--- REQUIRED ACTION ---
Report every line of the material that contains the string "mode".

(TASK INPUT Opens)

Simulation summary

- Y₂CoRh₃B₄C₂ [C222]: r²SCAN E_form -0.6 eV atom⁻¹
- Li₈Pb₃ [C2/m]: r²SCAN E_form -0.4 eV atom⁻¹
- CaPdPtAu₄ [I-4m2]: HSE06 E_form -0.4 eV atom⁻¹
- Ti3Co [Imm2]: HSE06 (remark: doubtful: it includes the strain energy of another functional's geometry) E_form 0.0 eV atom⁻¹
- Hf₄TiN₄ [I4/m]: r²SCAN E_form -1.8 eV atom⁻¹
- Rh₅CuAl₄ [P4/mmm]: HSE06 (remark: doubtful: it includes the strain energy of another functional's geometry) E_form -1.1 eV atom⁻¹
- Zr₃PtPd₂Zn₃ [P-62m]: PET-OMat-S (machine-learned potential) E_form -0.6 eV atom⁻¹
- TaPt₄ [I4/m]: r²SCAN-L E_form -0.5 eV atom⁻¹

First-principles data

crystal; space group; method; remark; result; observed
Pb3IF5; P4/nmm, no. 129; r²SCAN+rVV10; without LO-TO splitting; highest-frequency Γ mode without LO–TO splitting 336 cm^-1; -
ScBr3; P6_3/mcm, no. 193; r²SCAN+rVV10; -; "ρ 3.79 g/cm^3; energy relative to the most stable decomposition products 61 meV atom⁻¹; cohesive energy 4.06 eV/atom"; ScBr3 (R-3): density 3.914 g/cm³, cohesive energy 3.68 eV per atom (heats of formation)
HfTiGa2; P4/mmm, no. 123; GGA-PBE; -; magnetic moment 0.0 Bohr magnetons per atom; -
VS3; C2/m, no. 12; r²SCAN; -; formation energy -0.6 eV/atom; -
SnP; I4mm; r²SCAN; -; V/N 22 A^3/atom; -
base-centered orthorhombic (BCO) TiNi; -; r²SCAN; -; "ρ 6.54 g/cm^3; energy relative to the most stable decomposition products -32 meV atom⁻¹; cohesive energy 5.07 eV/atom; DOS at E_F 0.38 per eV per atom"; TiNi (austenite, Pm-3m): density 6.45 g/cm³
MgIn2Te3I2; P3m1, no. 156; r²SCAN+rVV10; -; V/N 35 A^3/atom; -
Pt4Zn3Ge5; P-4m2, no. 115; r²SCAN; -; "bandwidth of hyperbolic dispersion 0.00 eV; chroma in the L*a*b* color space 13; CIELAB L* 85; red–green coordinate a* -2; CIELAB b* 13; smallest eigenvalue of the plasma frequency tensor 4.29 eV"; -
SrOsHgH6; F-43m, no. 216; r²SCAN+rVV10; -; computed E_g 2.0 eV; -
NbON; I4_1md, no. 109; r²SCAN, of the electrons alone, at long wavelengths; -; "optical anisotropy Δn 0.113; refractive index 2.831"; -
RbSbBr6; C2/c; r²SCAN+rVV10; -; formation energy -0.9 eV/atom; -
InAlO2; P213; a calculation of effective masses (r²SCAN on HSE06's structure, without spin-orbit coupling); -; "average effective mass of holes with the r²SCAN functional 0.37 m_e; electron density-of-states effective mass 4.46 m_e; effective electron mass m_n* in the direction of lowest mass 0.80 m_e; effective electron mass m_n* in the direction of largest mass 0.80 m_e; splitting between the lowest and next conduction bands at the conduction band minimum 0.24 eV; m*_DOS,h 0.36 m_e"; -
Li3IBr2; Cmc2_1, no. 36; r²SCAN; -; "maximum electromechanical coupling coefficient k_t² 4.9 %; piezoelectric charge coefficient d_33 along the direction of its maximum 15.8 pC/N; e_33,max 0.26 C/m²; maximum piezoelectric voltage constant g_33 308.4 mV m/N; hydrostatic piezoelectric coefficient d_h 0.3 pC/N; largest shear component of the piezoelectric tensor d_ij 21.6 pC/N"; -
NaMgF3; Pm-3m; r²SCAN; -; "ε_∞ 1.87; frequency of the softest optical mode at the Brillouin-zone center -47 cm^-1; max. Gamma-point phonon frequency (incl. LO/TO splitting) 647 cm^-1"; -
rhombohedral BiAlO3; R3c, no. 161; HSE06, of the electrons alone, at long wavelengths; -; "optical anisotropy Δn 0.050; refractive index 2.258"; -
Li2BaTa2O7; I4/mmm, no. 139; HSE; -; computed E_g 3.7 eV; -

First-principles data

Within revPBE, rock-salt ErSb (space group Fm-3m) is found to have an electronic density of states near the Fermi level (within about 0.2 eV) of 8.351 states/eV per atom, a mean Fermi velocity ⟨v_F⟩ of 0.432 10⁵ m/s, a degree of spin polarisation around E_F of -94.53 % and a largest local magnetic moment (spin contribution) of 2.530 μ_B. In the lab, it shows an ordered moment of 7 μB (for Er).

Within PBE+D3(BJ), MoS2Te2V (space group P-6m2) is found to have a lattice constant a of 3.270 angstrom, a unit-cell parameter c of 12.95 angstrom, a D_calc of 6.455 g/cm³ and an average nearest-neighbor distance of 2.544 angstrom.

H2MoO6Si (space group R-3) was studied in DFT-PBE, where its calculated energy gap equals 1.30 eV.

alpha-AlLiO2 (uniaxial [1-100] strain of +2.4%) was studied in HSE06@PBE, where its calculated minimum direct band gap equals 7.741 eV.

Al2SSe (space group P-6m2) was studied in PBE+D3(BJ), where its formation energy equals -0.78 eV atom⁻¹.

β-N4Si3 (space group P6_3/m) (+3% [0001] uniaxial strain, lateral dimensions fixed) was studied in DFT-PBEsol, where its average nearest-neighbor distance equals 1.745 angstrom, its minimum first-shell distance around Si equals 1.741 angstrom and its longest Si–neighbour distance in the first coordination sphere equals 1.767 angstrom.

tetragonal BaO3Pb (space group I4/mcm) was studied in DFT-PBE, where its relative energy vs. the Imma polymorph equals 4.09 meV atom⁻¹.

Ga2InN4Sc (space group R3m) was studied in PET-MAD-S 1.6+D3(BJ) (machine-learned potential), where its volume per atom equals 10.5 A^3/atom.

Within HSE06@PBE, GeO4Si (space group C2) is found to have a calculated minimum direct band gap of 6.122 eV.

Within RPBE, CdGa2SiO6 (space group P-6m2) is found to have an electronic density of states near the Fermi level (within about 0.2 eV) of 0.056 states/eV per atom.

Nb2S2SeTe (space group P3m1) was studied in rev-vdW-DF2, where its D_calc equals 5.825 g/cm³, its average nearest-neighbor distance equals 2.550 angstrom, its lattice constant a equals 3.450 angstrom, its unit-cell parameter c equals 12.63 angstrom and its average of the 6 shortest interatomic distances from the Nb site equals 2.594 angstrom.

Within DFT-PBE, orthorhombic perovskite BaO3Ti (uniaxial [100] strain of -1.6%) is found to have a volume per atom of 13.6 A^3/atom. Experimentally, unstrained BaO3Ti (Amm2) has a volume of 12.85 Å³/atom (diffraction).

Within DFT-PBEsol, C2HfTi (space group P4/mmm) is found to have a volume per atom of 11.2 A^3/atom.

Within DFT-PBE, O4ScTa (space group Cmmm) (under biaxial strain of -2.4% in the (001) plane) is found to have a lowest ω_opt(Γ) (< 0 if imaginary) of -71.27 cm⁻¹ and a mean electronic dielectric constant ε_∞ of 5.322.

HfRh3 (space group Pm-3m) was studied in DFT (LDA), where its electronic density of states near the Fermi level (within about 0.2 eV) equals 0.903 states/eV per atom and its mean Fermi velocity ⟨v_F⟩ equals 4.242 10⁵ m/s.

MgO4Zn3 (space group P3m1) (under biaxial strain of +2% in the (0001) plane) was studied in DFT (r2SCAN), where its volume per atom equals 12.1 A^3/atom.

Pd5LiAs (P4/mmm) was studied in HSE (remark: doubtful), where its mean density of states in a window of roughly ±0.2 eV centred on E_F equals 0.200 states/eV per atom.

Simulation summary

Ga2Mg5Sn2 in Cmce, no. 64 by r²SCAN => real part of the relative permittivity at 633 nm -22, imaginary permittivity ε″ at 633 nm 24
Rh6IrCu in C2/m by r²SCAN => real part of the relative permittivity at 633 nm -36, imaginary permittivity ε″ at 633 nm 32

(TASK INPUT Closes)

--- TASK OUTPUT ---
Pb3IF5; P4/nmm, no. 129; r²SCAN+rVV10; without LO-TO splitting; highest-frequency Γ mode without LO–TO splitting 336 cm^-1; -
NaMgF3; Pm-3m; r²SCAN; -; "ε_∞ 1.87; frequency of the softest optical mode at the Brillouin-zone center -47 cm^-1; max. Gamma-point phonon frequency (incl. LO/TO splitting) 647 cm^-1"; -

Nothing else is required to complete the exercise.